Series Test for Convergence Problem

[porroadventum]

1. Is 1/(√(2n-1) convergent?


2. I have tried the first comparison test: a_n= 1/(√(2n-1) and b_n=1/(n^1/2. 0<=a_n<=b_n. But b_n diverges so we get no information.

I have tried the second comparson test and let b_n=1/n. But a_n/b_n=∞ so once again I get no information.

I have tried the ratio test but the lim_n→∞a_n+1/a_n=1 so I get no information.

I have tried the root test but limsup_n→∞a_n=1 so I get no information..
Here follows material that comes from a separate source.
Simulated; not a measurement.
{"film": "PtSi", "face": "PtSi(011)", "precursor": "Pt(PF3)4", "co_reactants": ["SiH2I2"], "about": "A calculated cycle of thermal atomic layer deposition (ALD), in growth on one face of the film itself, so it says nothing of nucleation on another material. Its values are calculated, and use a measurement only where they say so. The precursor and the process may never have been tried, and volatility wasn't calculated. * marks an adsorbed species, (g) a gas and (s) a solid. Formulas show which atoms are joined, and no multiple bonds.", "caveat": "In rev-vdW-DF2's tests of this slab with Cl, CO and an adatom, a finer k-mesh than the energies' moved an energy of adsorption by up to 0.02 eV (1.4%), and more held layers by 0.11 eV (9.7%), where the percentages are of those energies' mean size.", "series": ["Thermal ALD on PtSi(011) with SiH2I2, in which the metal's precursor changes", "Thermal ALD on PtSi(011) from Pt(PF3)4, in which the co-reactant changes", "Thermal ALD from Pt(PF3)4 and SiH2I2, in which the film or its face changes"], "conditions": "Pt(PF3)4 at 10 Pa for 2 s, then SiH2I2 at 100 Pa for 10 s, each followed by 5 s in vacuum.", "method": {"slab": "The slab was cut from the crystal at rev-vdW-DF2's lattice (a = 5.657, b = 3.626, c = 5.967 Å), and is 8.2 Å thick, with its lowest 50% of atoms held and Si outermost. In rev-vdW-DF2 it had the lowest surface energy of 37 endings of 9 low-index faces that aren't polar, each in its smallest cell, at chemical potentials midway between those of the film's equilibria with its two neighbouring solids.", "dft": "Plane-wave PAW DFT in our DFT code. Each adsorbed fragment and each step was calculated alone on a slab about 11 to 14 Å wide. Learned potentials proposed poses and paths, and rev-vdW-DF2 gave the structures and the adsorbates' harmonic vibrations. r²SCAN+rVV10, optB88-vdW and RPBE are single points on those. optB88-vdW is close kin to rev-vdW-DF2, so their agreement shows little. RPBE has no dispersion, and can leave a molecule unbound on those structures, which acts as a false barrier to its landing, so its kinetics means little for bulky precursors.", "network": "The steps were listed by rule: the loss of each ligand, the scissions of small fragments, chosen transfers of H and of ligands, and the ways to volatile products. A step outside that list may be faster. A metal complex or silane that any of our cycles doses is taken only in the pose in which it lands, even where a step makes it on the face. Some have a form that is lower by 0.2 to about 2 eV, so such a step can be far too slow.", "rates": "Harmonic transition-state theory, on the adsorbates' own modes less a saddle's lowest, with those under 50 cm⁻¹ raised to that, and ideal gases with their full entropy. There's no tunnelling, and equivalent paths count once. Diffusion and a molecule's landing in its adsorbed state are assumed to have no barrier. An atom joins or leaves a solid, with no barrier, as a bare adatom. On a flat face a lone one usually lies well above the solid, so the last ligand may leave more easily at a real step or island. A metal atom can also do so with one of the face's O, as at a kink, and in a further run with one halogen. Either can give etching, which may or may not be real. Where DFT's layers of a compound film's own elements, or of Al or Zn, gather into islands, atoms also pass straight between those and the solids, which can speed etching as well as growth, though a step's values are a lone adatom's. Other atoms first have to leave theirs.", "simulation": "Our own mean-field rate equations, with 15 sites a nm² and nothing fitted to measurements, ran from the clean face until the cycles repeated, or for 20 to 100 cycles. A longer run, or shorter time steps, can change an outcome, even one that isn't marked as still changing. By-products never return, one with a metal, Si or B but no C or H leaves no faster than its vapour pressure in that functional allows (where it isn't also a reactant, and the calculated solids and 100 Pa of O2 can make it up; RPBE's is often many powers of ten above the others', and can give false etching), and the face keeps its structure. In a cycle, residues stay on top and block the face, and a solid that their chemical potentials favour is only noted. The precursor was also run by itself, on the steps that all its cycles on this face share, and once more with its metal's carbides, nitrides, oxides and phosphides free to grow and one atomic layer of the film within reach. Any carbon of its own can also become graphite, with no barrier, in a third such run, and in no other. No other solid has a surface of its own, so the model can miss the growth of an oxide that ends a real window. The metal and each calculated compound of the film's two elements can grow, with no barrier to nucleation or to mixing, though a bare metal atom reaches a compound only through its pure solid, and one atomic layer of the earlier film can react in each cycle, or in the whole of a reactant's run by itself. Many windows rest on that depth: with four layers, the growth or the precursor used moved by over 10%, at the usual dose or a hundredfold one, at 59% of 1,936 points in compounds' windows in rev-vdW-DF2. Pt2Si3 is left out, as it's unstable to PtSi and Si at 300 °C in all four functionals. Si or B that nothing takes up stays adsorbed, so its dose limits itself by assumption.", "crowding": "A fragment's binding weakens as in DFT's layers of it, or of one with the same two or more atoms other than H, and steeply beyond the densest, which a small cell can make too sharp for a large ligand. Any other, and NH3, is raised by the layer's spreading pressure times its van der Waals footprint, and if it's volatile by at most its binding. A gas with a calculated vapour pressure counts as volatile above 1e-4 Pa, a sharp switch that can itself set an onset. A metal complex's saddle is raised as its reactants are, and any other by the mean of its two sides. There are no hydrogen bonds between unlike species, so NH3 and H2O are hindered too much. In 267 of our rev-vdW-DF2 calculations of a fragment or a saddle in a layer of another, made after this rule was chosen, the mean rise was 0.60 eV, and 0.93 eV by this rule, whose mean error was 0.45 eV (68% of the rises' mean size). 67% of those layers were of O, H, NH or Cp, and 89% on pure metals. A full layer can jam, since a step's products need their whole size in it, which can give a false lack of growth. Growth can be very sensitive to those sizes: making one residue 7% smaller cut one cycle's a hundredfold, and giving fragments that differ only in H their own sizes, in place of one, moved some onsets by over 200 K, in several functionals alike. The model also assumes that H crowds only H, that bare metal atoms crowd only each other, that a co-reactant's own O, N, halogen, Si, B, Al or Zn species crowd only each other (but for O beside a halide or oxide precursor), and that all the rest crowd each other. In DFT's layers those groups do crowd each other. The assumption stands in for a real layer's defects and for reactions on top of it, so the groups' amounts can add up to more than a real face holds. One further run has a single group."}, "checks_against_measurements": ["This model missed our pass mark against published processes (70% of each outcome right, and temperatures within 50 K, better than guessing their median and 75% in order). So did an earlier version, whose cases guided its changes. It ran at its own doses, on flat faces, and is fitted to no case, but wasn't built blind to any. Growth counted, self-limited or not, at any temperature that the paper tried, unless one foreign solid stayed favoured. The figures are rev-vdW-DF2's. Its new cases are too few for a pass. Of 6 processes that grew the metal, it grew it in 3, but all of those are just old cases with one more dose. In 6 that grew an oxide or a nitride, it grew no metal, but nothing else either. For 7 precursors, its temperatures of decomposition were a mean 226 K from the published ones (43% of the absolute temperature; +162 K with its sign), or 123 K (24%; +37 K) if their carbon can become graphite, against 85 K for guessing their median. Many of the published ones are only upper bounds, and one is disputed. On the old cases, which are no test of the changes, it grew the metal in 19 of the 24 that did (RPBE in 4, and rev-vdW-DF2 in 1 if every adsorbate crowds every other), and wrongly in 3 of the 11 that didn't. It was off by 78 K (16%; +58 K) in 18 lowest reported temperatures of growth, against 47 K for guessing, and by 267 K (50%; +255 K) in 8 of decomposition, or 126 K (24%; +37 K) with graphite, against 86 K. Temperatures outside 50 to 650 °C count as those ends, and without graphite 9 of the 15 precursors didn't decompose below 650 °C. Most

3. I have run out of options! Can anyone offer a hint as to what I should try next? Perhaps a different b_n for the first comparison test?

 

[gottfried]

I'm busy doing my first course in real analysis at the moment so I'm no expert and could well be wrong but given than the sequence is decreasing you can and probably should use the integral test.

 

[jbunniii]

1. Is 1/(√(2n-1) convergent?

I assume you mean
$$\sum_{n = 1}^\infty \frac{1}{\sqrt{2n-1}}$$
Note that $\sqrt{2n-1} \leq 2n-1 < 2n$. Try using this fact to apply the comparison test.

 

[porroadventum]

Sorry, I do mean the summation of 1/(√(2n-1)! Thank you very much for your help.

 

[SammyS]

1. Is 1/(√(2n-1) convergent?[/b]

2. I have tried the first comparison test: a_n= 1/(√(2n-1) and b_n=1/(n^1/2. 0<=a_n<=b_n. But b_n diverges so we get no information.

I have tried the second comparison test and let b_n=1/n. But a_n/b_n=∞ so once again I get no information.
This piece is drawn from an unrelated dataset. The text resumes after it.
0.8333, 0.4918], ["Ga", 0.0, 0.0, 0.4918], ["Ga", 0.1667, 0.3333, 0.4918], ["Ga", 0.3333, 0.6667, 0.4918], ["Ga", 0.3333, 0.1667, 0.4918], ["Ga", 0.5, 0.5, 0.4918], ["Ga", 0.6667, 0.8333, 0.4918], ["Ga", 0.5, 0.0, 0.4918], ["Ga", 0.6667, 0.3333, 0.4918], ["Ga", 0.8333, 0.6667, 0.4918], ["Ga", 0.8333, 0.1667, 0.4918], ["N", 0.1667, 0.6667, 0.478], ["N", 0.3333, 1.0, 0.478], ["N", 0.1667, 0.1667, 0.478], ["N", 0.3333, 0.5, 0.478], ["N", 0.5, 0.8333, 0.478], ["N", 0.5, 0.3333, 0.478], ["N", 0.6667, 0.6667, 0.478], ["N", 0.8333, 1.0, 0.478], ["N", 0.6667, 0.1667, 0.478], ["N", 0.8333, 0.5, 0.478], ["N", 0.0, 0.8333, 0.478], ["N", 1.0, 0.3333, 0.478], ["Ga", 0.1667, 0.6667, 0.4359], ["Ga", 0.3333, 1.0, 0.4359], ["Ga", 0.1667, 0.1667, 0.4359], ["Ga", 0.3333, 0.5, 0.4359], ["Ga", 0.5, 0.8333, 0.4359], ["Ga", 0.5, 0.3333, 0.4359], ["Ga", 0.6667, 0.6667, 0.4359], ["Ga", 0.8333, 1.0, 0.4359], ["Ga", 0.6667, 0.1667, 0.4359], ["Ga", 0.8333, 0.5, 0.4359], ["Ga", 0.0, 0.8333, 0.4359], ["Ga", 1.0, 0.3333, 0.4359], ["N", 0.0, 0.5, 0.4221], ["N", 0.1667, 0.8333, 0.4221], ["N", 0.0, 0.0, 0.4221], ["N", 0.1667, 0.3333, 0.4221], ["N", 0.3333, 0.6667, 0.4221], ["N", 0.3333, 0.1667, 0.4221], ["N", 0.5, 0.5, 0.4221], ["N", 0.6667, 0.8333, 0.4221], ["N", 0.5, 0.0, 0.4221], ["N", 0.6667, 0.3333, 0.4221], ["N", 0.8333, 0.6667, 0.4221], ["N", 0.8333, 0.1667, 0.4221], ["Ga", 0.0, 0.5, 0.38], ["Ga", 0.1667, 0.8333, 0.38], ["Ga", 0.0, 0.0, 0.38], ["Ga", 0.1667, 0.3333, 0.38], ["Ga", 0.3333, 0.6667, 0.38], ["Ga", 0.3333, 0.1667, 0.38], ["Ga", 0.5, 0.5,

I have tried the ratio test but the lim_n→∞a_n+1/a_n=1 so I get no information.

I have tried the root test but limsup_n→∞a_n=1 so I get no information.[/b].
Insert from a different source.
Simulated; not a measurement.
{"material": "amorphous In₄₂Zn₃₅Ga₂₃ oxide", "nominal_atomic_percent": {"Ga": 9.89, "In": 18.06, "O": 56.99, "Zn": 15.05}, "how_its_cells_were_made": "The learned potential PET-MAD-S 1.6 cooled 6 melts of about 100 atoms (starting temperature 3200 to 3600 K) at 70 to 220 K/ps, with its pressure corrected to DFT's, to 45% of their starting temperature, and then to 300 K in a few ps. VASP, in r²SCAN+rVV10 without spin, then relaxed each glass's atoms and volume at 0 K. Springs kept the hot anions from pairing. So fast a quench leaves more disorder than a real glass has, and the composition may really crystallise or unmix.", "cells": 6, "density": {"method": "The volume that VASP's r²SCAN+rVV10 gave after the learned potential's quench.", "known_error": "It was 4% from the measured density (root mean square) in 45 oxide glasses and dense films.", "g_per_cm3": 6.18}, "thermal_conductivity": {"method": "Calculated by the harmonic theory of Allen and Feldman, in r²SCAN+rVV10 without spin, by our plane-wave PAW DFT code. That relaxed each cell's atoms again at its volume, to 0.003 eV/Å, and found its force constants by perturbation theory, at 500 eV and Γ. They were interpolated to 4×4×4 wavevectors, with the long-ranged forces of the Born charges. A mode's diffusivity sums its couplings to the others by the heat flux, and we gave that sum's delta function a Gaussian's standard deviation of 0.94 to 1 meV, which is four spacings of the lower half of the modes. The modes have Bose–Einstein statistics, and the structure is frozen at every temperature. Anharmonicity, the long free paths of sound waves, any electrons' heat and a film's interfaces are left out.", "known_error": "It usually reads low, and it failed its check on films. For about 55 bulk oxide glasses at room temperature, it gave a median 0.8 of the measured value, and 0.65 to 1.1 for eight in ten. About a quarter of those were measured as diffusivities, which we multiplied by our own heat capacities. For 19 oxide and nitride films the median was 0.8 too, but that range was 0.5 to 1.6, and it predicted the changes between one laboratory's films no better than assuming none. In–Zn and In–Ga–Zn oxides read 0.45 to 0.75, and no oxide of Hf or Zr could be checked. Other temperatures are nearly unchecked, and the cold values can be much lower still, as Si₃N₄'s was at 100 K.", "numerical_tests": "In tests on three to fourteen oxide cells each, other k-points, a higher cutoff or HSE06 moved the value at 300 K by under 2%. Twice the atoms moved Al₂O₃'s by 2%, and SiO₂'s by −1 ± 8%. VASP's force constants, with our own sum, agreed within 3% in two cells.", "at_300_k_w_per_m_k": 0.779, "its_standard_error_over_the_cells": 0.01, "by_cell_at_300_k_w_per_m_k": {"1": 0.792, "2": 0.814, "3": 0.772, "4": 0.789, "5": 0.761, "6": 0.748}, "thermal_diffusivity_at_300_k_mm2_per_s": 0.298, "by_temperature_w_per_m_k": {"100 K": 0.453, "150 K": 0.586, "200 K": 0.676, "250 K": 0.738, "300 K": 0.779, "400 K": 0.83, "500 K": 0.857, "600 K": 0.873}}, "minimum_thermal_conductivity": {"method": "Cahill and Pohl's formula, for comparison, with the speeds of sound from Voigt's averages of VASP's r²SCAN+rVV10 elastic constants. For those a learned potential proposed how the ions follow a strain.", "known_error": "For about 75 oxides and nitrides, the value at 300 K was a median 1.0 times the measured one, and 0.7 to 1.6 for eight in ten. Such cells' Young's moduli average about a fifth under the measured ones, so the speeds are probably a tenth low.", "longitudinal_and_transverse_speeds_km_per_s": [5.0, 2.49], "at_300_k_w_per_m_k": 0.92, "at_high_temperature_w_per_m_k": 1.0}, "thermodynamics": {"method": "Our harmonic sums over the same r²SCAN+rVV10 modes of our DFT code, at constant volume.", "known_error": "They weren't checked against measurements. They leave out anharmonicity, expansion, the glass transition and the configurational entropy.", "heat_capacity_j_per_g_k": {"100 K": 0.194, "150 K": 0.278, "200 K": 0.343, "250 K": 0.389, "300 K": 0.423, "400 K": 0.464, "500 K": 0.487, "600 K": 0.501}, "vibrational_entropy_at_300_k_j_per_k_and_mole_of_atoms": 22.2, "zero_point_energy_mev_per_atom": 61.3}, "vibrations": {"method": "Our sums over the same harmonic r²SCAN+rVV10 modes and Allen–Feldman diffusivities of our DFT code, with the cells pooled. A participation ratio is 1 where all atoms share a mode's energy equally.", "known_error": "They weren't checked against measurements. In four cells of various glasses, VASP's wavenumbers agreed within about 5 cm⁻¹ (root mean square). So small a cell describes the lowest band poorly, and overstates a localised mode's participation ratio.", "columns": ["per cent of the modes", "their mean diffusivity in mm²/s", "per cent of the conductivity at 300 K", "their mean participation ratio at Γ", "per cent of the infrared intensity at Γ, by the Born charges of every cell"], "by_wavenumber_per_cm": {"0 to 50": [1.9, 0.848, 6.7, 0.19, 0.2], "50 to 100": [9.8, 0.454, 18.8, 0.29, 1.5], "100 to 150": [12.7, 0.381, 20.0, 0.34, 2.6], "150 to 200": [10.2, 0.355, 14.5, 0.37, 4.1], "200 to 250": [8.6, 0.264, 8.8, 0.37, 4.9], "250 to 300": [7.4, 0.192, 5.2, 0.34, 7.3], "300 to 350": [6.3, 0.188, 4.1, 0.28, 11.3], "350 to 400": [6.1, 0.216, 4.3, 0.25, 15.3], "400 to 450": [6.1, 0.224, 4.2, 0.25, 16.5], "450 to 500": [6.4, 0.233, 4.2, 0.24, 11.3], "500 to 550": [6.6, 0.226, 3.9, 0.25, 9.5], "550 to 600": [6.0, 0.201, 2.8, 0.22, 5.4], "600 to 650": [5.1, 0.158, 1.7, 0.16, 4.4], "650 to 700": [3.7, 0.09, 0.6, 0.1, 2.8], "700 to 750": [1.9, 0.05, 0.2, 0.05, 1.6], "750 to 800": [1.0, 0.021, 0.0, 0.02, 1.2], "800 to 850": [0.1, 0.005, 0.0, 0.01, 0.1]}}, "dielectric_response": {"method": "Perturbation theory in r²SCAN+rVV10 by our DFT code, on a shifted 2×2×2 mesh, with the ions' part from the harmonic modes at Γ. One soft mode can dominate that part in a cell, so these are medians over every cell.", "known_error": "These weren't themselves checked against measurements. In 356 oxide cells both constants were a median 2% above those of a method in VASP, whose static constant erred by about 25% against measured oxides. That one was 1.6 to 1.8 times too high for five of nine films with much La or Zr, and only 0.4 to 0.6 of the four highest measured constants, those of Nb₂O₅, SrTa₂O₆, LaLuO₃ and a bismuth borate.", "electronic_dielectric_constant": 4.31, "static_dielectric_constant": 14.8, "mean_born_charges_e": {"Ga": 2.95, "In": 3.24, "O": -2.1, "Zn": 2.14}}, "notes_on_the_results": {"remarks": ["1 of the 6 melts showed Bragg peaks at first, and ended amorphous only when cooled again, faster."]}, "run_times": ["r²SCAN+rVV10 relaxation, perturbation theory with a field and Allen–Feldman sums in our DFT code, 6 runs (100 atoms): 615 to 933 s each on 16 vCPUs (AMD EPYC)."]}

3. I have run out of options! Can anyone offer a hint as to what I should try next? Perhaps a different b_n for the first comparison test?[/b]

(You may get a warning from a Moderator regarding posting in bold typeface.)


If the series diverges, then you need to compare your series to a divergent series which is smaller, term by term.

 

[porroadventum]

I did not know I was not allowed to post using bold. I noticed the bold input letters were already there so just typed within them... I'm sorry I will not do it again.

 

[Mark44]

Bolding removed. To the OP - please don't remove the parts of the template (problem statement, relevant equations, etc.). Removing these parts and then typing between the B tags caused everything you wrote to appear in bold.